_Supplied passage_.
►

DIY Wedding Invitations: Step-by-Step Tutorial & Ideas

So You Want to Make Your Own Wedding Invitations

Okay so the first thing you need to know is that DIY invitations can save you a TON of money but they also take way more time than you think. Like in spring 2023 I had this couple who decided two months before their wedding that they wanted to make their invitations from scratch and I was like… are you sure? But they did it and honestly they turned out gorgeous, so it’s totally doable.

The basic cost breakdown is gonna look something like this: you’re looking at $0.50 to $3.00 per invitation suite depending on how fancy you go. Compare that to professional invitations which run anywhere from $4 to $15+ per suite and yeah, the savings are real. For 100 invitations, you could spend $50-$300 doing it yourself versus $400-$1500+ ordering from a stationer.

What You Actually Need to Buy

Let me just list out the supplies because this is where people get overwhelmed. You don’t need everything, but here’s what’s available:

  • Cardstock: This is your main expense. Good quality cardstock costs about $15-$40 for 50-100 sheets depending on weight and finish. Get 80lb or 100lb weight minimum or it’ll feel cheap.
  • Envelopes: Buy these separately, around $20-$50 per 100. A5 size fits most standard invitations.
  • Printer ink: If you’re printing at home, budget $30-$60 for replacement cartridges. This is the thing that annoyed me SO much when I was making my own samples last year—the ink runs out SO fast and those cartridges are basically highway robbery.
  • Paper cutter: A decent one costs $15-$35. Don’t use scissors, I’m begging you.
  • Adhesive: Glue sticks, double-sided tape, or ATG gun. Budget $10-$25.
  • Embellishments: Ribbon, twine, wax seals, dried flowers—whatever you want. This ranges from $15 to $100+ depending on your vision.

Design Software Options

You can use Canva (free or $13/month for Pro), which honestly has amazing wedding invitation templates. Or if you’re comfortable with it, Adobe InDesign or Illustrator, but those require subscriptions around $20-$55/month. I usually tell people to just use Canva because it’s intuitive and you don’t need to learn design theory or whatever.

Microsoft Word works too if you’re going super simple. It’s not gonna be as pretty but like, if you’re on a tight budget it’s already on your computer probably.

The Actual Step-by-Step Process

Step 1: Figure Out Your Design

Before you buy anything, sit down and sketch out what you want. I tell my clients this constantly—don’t purchase supplies until you know your vision because you’ll end up with random stuff you don’t use. Think about:

  • Size (5×7 is standard, 4×6 is cheaper)
  • Number of cards in your suite (just invite? or invite + details card + RSVP card?)
  • Color scheme
  • Printing method (home printer vs. print shop)

A full suite with invitation, details card, and RSVP card will cost more in materials but looks more formal. A postcard-style single card is cheapest.

DIY Wedding Invitations: Step-by-Step Tutorial & Ideas

Step 2: Create Your Design

Open Canva and search “wedding invitation” in templates. Pick one you like and customize it with your info. Key things to include:

  • Names (obviously)

◄

_What is expected_.
From the DIY wedding invitations text, list the six supplies named as bulleted entries under "What You Actually Need to Buy", leaving out prices and advice.

_Material shown_.

►

| Crystal | Symmetry | Case | Method | Remark | Result |
|---|---|---|---|---|---|
| YFeSi | No. 129 | - | SevenNet-l3i5 (machine-learned potential) | - | minimum optical phonon frequency ω_min at the Γ point (imaginary modes negative) 134.8 cm^-1 |
| Co4Si | I4/m | -1% uniaxial strain along [001] | DFT-r2SCAN | - | avg. transverse strain εT 0.363 % |
| TiNbO₄ | No. 65 | - | DFT-r2SCAN | - | average DOS within approximately ±0.4 eV of the Fermi level 0.526 states/eV per atom; frequency of the highest optical mode at Γ in the computed cell 660.2 cm^-1 |
| Zr₂PdPt₃Al₂ | No. 156 | - | MACE-MPA-0 (machine-learned potential) | - | Hill-averaged shear modulus GH 65.77 GPa; Young's modulus (Voigt–Reuss–Hill average) 175.2 GPa; stiffness matrix element C11 252.6 GPa; stiffness matrix element C12 141.0 GPa; stiffness matrix element C13 108.2 GPa; stiffness matrix element C33 348.5 GPa |
| CuSnPTe | No. 160 | - | PET-MAD-S 1.6 (machine-learned potential) | - | minimum optical phonon frequency ω_min at the Γ point (imaginary modes negative) 41.27 cm^-1 |
| TaNbRu₄Co₂ | No. 139 | - | SevenNet-0 (machine-learned potential) | - | bulk modulus B 249 GPa |
| NaTlSe₂ | No. 187 | - | WC | without LO-TO splitting | maximum zone-center phonon frequency (no LO-TO splitting) 182 cm^-1 |
| Rb₂SeCl₄IBr | No. 107 | - | rSCAN | - | volume 31.8 Å³/atom |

Computed values

formula	space group	case	experiment	functional	calculated bandgap energy [eV]
ordered Mg0.25Zn0.75O	P3m1	(11-20) surface, 6.5 Å slab	Mg0.25Zn0.75O (alloy, wurtzite, P63mc): band gap = 3.8 eV (film, 300 K, optical absorption)	HSE06@PBE	3.56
orthorhombic LiScO2 (lithium scandium oxide) in Pnma, temperature: 300, grain: 20; Boltzmann equation in r2SCAN+rVV10; average κ_L at 300 K (BTE, r2SCAN): 5.24 W/(m·K); r2SCAN BTE phonon thermal conductivity κ_ph in the direction of poorest heat conduction at 300 K: 3.75 W/(m·K); ratio of maximum to minimum directional lattice thermal conductivity at 300 K from the Boltzmann transport equation with the r2SCAN functional: 1.76; ⟨Γ/ω⟩ (phonon BTE, r2SCAN, 300 K): 3.58 %; fractional contribution of intermode tunnelling to κ_ph at T = 300 K from the phonon Boltzmann equation in r2SCAN: 13.07 %; orientationally averaged lattice contribution to the thermal conductivity for a crystallite size of 20 nm at 300 K (vdW-corrected r2SCAN): 3.4 W/(m·K)
cubic BaPo (barium polonide) in Fm-3m, temperature: 300; Boltzmann equation in r2SCAN; average κ_L at 300 K (BTE, r2SCAN): 5.59 W/(m·K); r2SCAN BTE phonon thermal conductivity κ_ph in the direction of poorest heat conduction at 300 K: 5.59 W/(m·K); ratio of maximum to minimum directional lattice thermal conductivity at 300 K from the Boltzmann transport equation with the r2SCAN functional: 1.00; ⟨Γ/ω⟩ (phonon BTE, r2SCAN, 300 K): 1.11 %; fractional contribution of intermode tunnelling to κ_ph at T = 300 K from the phonon Boltzmann equation in r2SCAN: 0.71 %
orthorhombic MnGeO4 in Cmmm, temperature: 300; Boltzmann equation in r2SCAN (remark: without scattering by spins); average κ_L at 300 K (BTE, r2SCAN): 45.35 W/(m·K); r2SCAN phonon thermal conductivity κ_ph in the direction of poorest heat conduction at 300 K: 31.1 W/(m·K); ratio of maximum to minimum directional lattice thermal conductivity at 300 K from the Boltzmann transport equation with the r2SCAN functional: 2.11
MgGa2Se2Br2 in R-3m, temperature: 300; Boltzmann equation in r2SCAN+rVV10; average κ_L at 300 K (BTE, r2SCAN): 7.13 W/(m·K); r2SCAN BTE phonon thermal conductivity κ_ph in the direction of poorest heat conduction at 300 K: 0.69 W/(m·K); κ_L,max/κ_L,min (r2SCAN+vdW, 300 K): 15.0; average frequency-normalised phonon broadening at 300 K from r2SCAN including dispersion interactions: 1.6 %; fractional contribution of intermode tunnelling to κ_ph at T = 300 K from the phonon Boltzmann equation in r2SCAN: 1.00 %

Computed values

Sr2ZnNAs [P21/m]
functional: HSE
calculated smallest direct gap: 1.534 eV

TaNaOCl<sub>4</sub> [C2/m]
functional: HSE06+D3
calculated smallest direct gap: 4.256 eV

diamond cubic Si (Fd-3m), Te on Si's site, charge +1, spin 1/2, about Td symmetry, nucleus: Si with 4 Si at 2.36 Å, 5.91 Å from the atom with the most spin, mean of 12 alike
functional: HSE06 hybrid DFT
remark: probably depends on the cell's size; sensitive to the k-mesh; rough, as it's sensitive to the k-mesh; the isotropic part lacks core polarization
isotropic ²⁹Si hyperfine coupling a: -4.74 MHz
axial ²⁹Si hyperfine coupling b (A∥ = a + 2b): -0.16 MHz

◄

_Written reply_.
- Cardstock
- Envelopes
- Printer ink
- Paper cutter
- Adhesive
- Embellishments